Bucket Pattern: Gotchas with buckets

I would like more information on why random insertions and/or deletions in buckets are a problem.
Take for example, the following. IoT devices that measure temperature, humidity,etc. There is a document per device per hour.
{
“device_id”: …,
"type: …,
temp: { 0: 37, 1: 37, 2: 35 },
humidity: { 0: 70, 1: 67, 2: 65}
}

What are the negative effects of adding a new field and value every minute to embedded documents temp and humidity? I know it’s not exactly bucketing, but I want to know if its a trade-off I would take. In my case, data per minute needs to be available for analytics but I want to know if bucketing per hour is also an option for me if I want data per minute available.

Stephen,

Thanks for pointing it out.
This slide needs some clarification, which we will do when we re-record this lesson.
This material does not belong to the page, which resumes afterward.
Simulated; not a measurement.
{"formula": "Sc2Cl3", "space_group": "C2/m", "property": "spin–orbit splittings at the band edges", "method": {"name": "r²SCAN with spin–orbit coupling", "program": "dft", "known_error": "In our tests on 11 semiconductors with no atom heavier than tellurium, r²SCAN's split-off energies were typically 5% under the measured ones (in Carrier and Wei, arXiv:cond-mat/0403409), while its gaps are usually too narrow, and its spin splittings have had only one test against measurement (Sakano et al., arXiv:1205.3005)."}, "notes": ["The bands, and so the gap, were made self-consistent with spin–orbit coupling, with no atom moved.", "The crystal has an inversion, which with time reversal keeps every level twofold, so no band's spins are split.", "Coordinates of k are in the reciprocal axes of the conventional cell."], "caution": "The crystal's structure or ground state is in some doubt; see the notes after the results.", "structure": {"cell": {"a": 15.351, "b": 3.521, "c": 9.253, "beta": 108.4}, "sites": [["Sc", "4i", 0.087, 0, 0.4607], ["Sc", "4i", 0.4163, 0, 0.2406], ["Cl", "4i", 0.141, 0, 0.9581], ["Cl", "4i", 0.2964, 0, 0.3735], ["Cl", "4i", 0.4194, 0, 0.7493]], "relaxed_in": "r²SCAN+rVV10", "starting_structure": "a guess, made by putting other elements into another crystal's structure, and relaxing or resizing it with learned potentials"}, "values": {"r²SCAN_gap_without_the_coupling_eV": 0.75, "r²SCAN_gap_with_the_coupling_eV": 0.75, "valence_top_at": "Γ", "conduction_bottom_at": "near k = (0.01, 0.45, 0.49)", "valence_spin_splitting_meV": 0, "valence_spin_splitting_coefficient_α_eV_Å": 0, "conduction_spin_splitting_meV": 0, "conduction_spin_splitting_coefficient_α_eV_Å": 0}, "ground_state": {"method": "r²SCAN+rVV10", "program": "dft", "energy_above_hull_meV_per_atom": 0, "magnetic_order": "none"}, "notes_on_the_results": {"notes": ["Without the coupling, neither edge is a threefold level that lies clear of the other bands, so no split-off energy is given.", "The remaining notes are on the crystal's structure and ground state.", "The crystal's relaxation moved far from the starting structure.", "At its size, the gap in r²SCAN+rVV10 is typically 20 to 40% too narrow, by our tests, and can be under half the real one."]}, "run_times": {"this_property": ["r²SCAN single point, 2 runs (10 atoms): 11 s (60 k-points) and 27 s (180 k-points) on 4 vCPUs (Intel Xeon).", "r²SCAN single point with band energies (10 atoms, 108 k-points, bands at 139 k-points): 12 s on 16 vCPUs (Intel Xeon).", "r²SCAN single point with band energies (10 atoms, 108 k-points, bands at 34 k-points): 18 s on 4 vCPUs (Intel Xeon).", "r²SCAN+SOC single point with band energies (10 atoms, 60 k-points, with a search for the band edges over many further k-points): 24 s on 16 vCPUs (Intel Xeon).", "Together these used 13 vCPU-minutes."]}}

The use case you are bringing up is perfectly valid and it is often how these documents will be constructed.

Adding one piece of data per minute does not qualify as “frequently”, which we mention as a possible gotcha in the lesson. “Frequently” should appear on the slide.

As for bucketing per day, per hour, … it depends on your queries.
If you bucket per hour and have values per minute, these values per minute are still easy to access. You can use a simple array or you can use a dictionary with the minute number has the key.
A counter example would be to bucket per day, keeping values per minute in the array and most of the time needing values per hour. In this case, bucketing per hour may make more sense or alternatively using the computed pattern to add hourly metrics in the daily document.

Regards,
Daniel.

2 Likes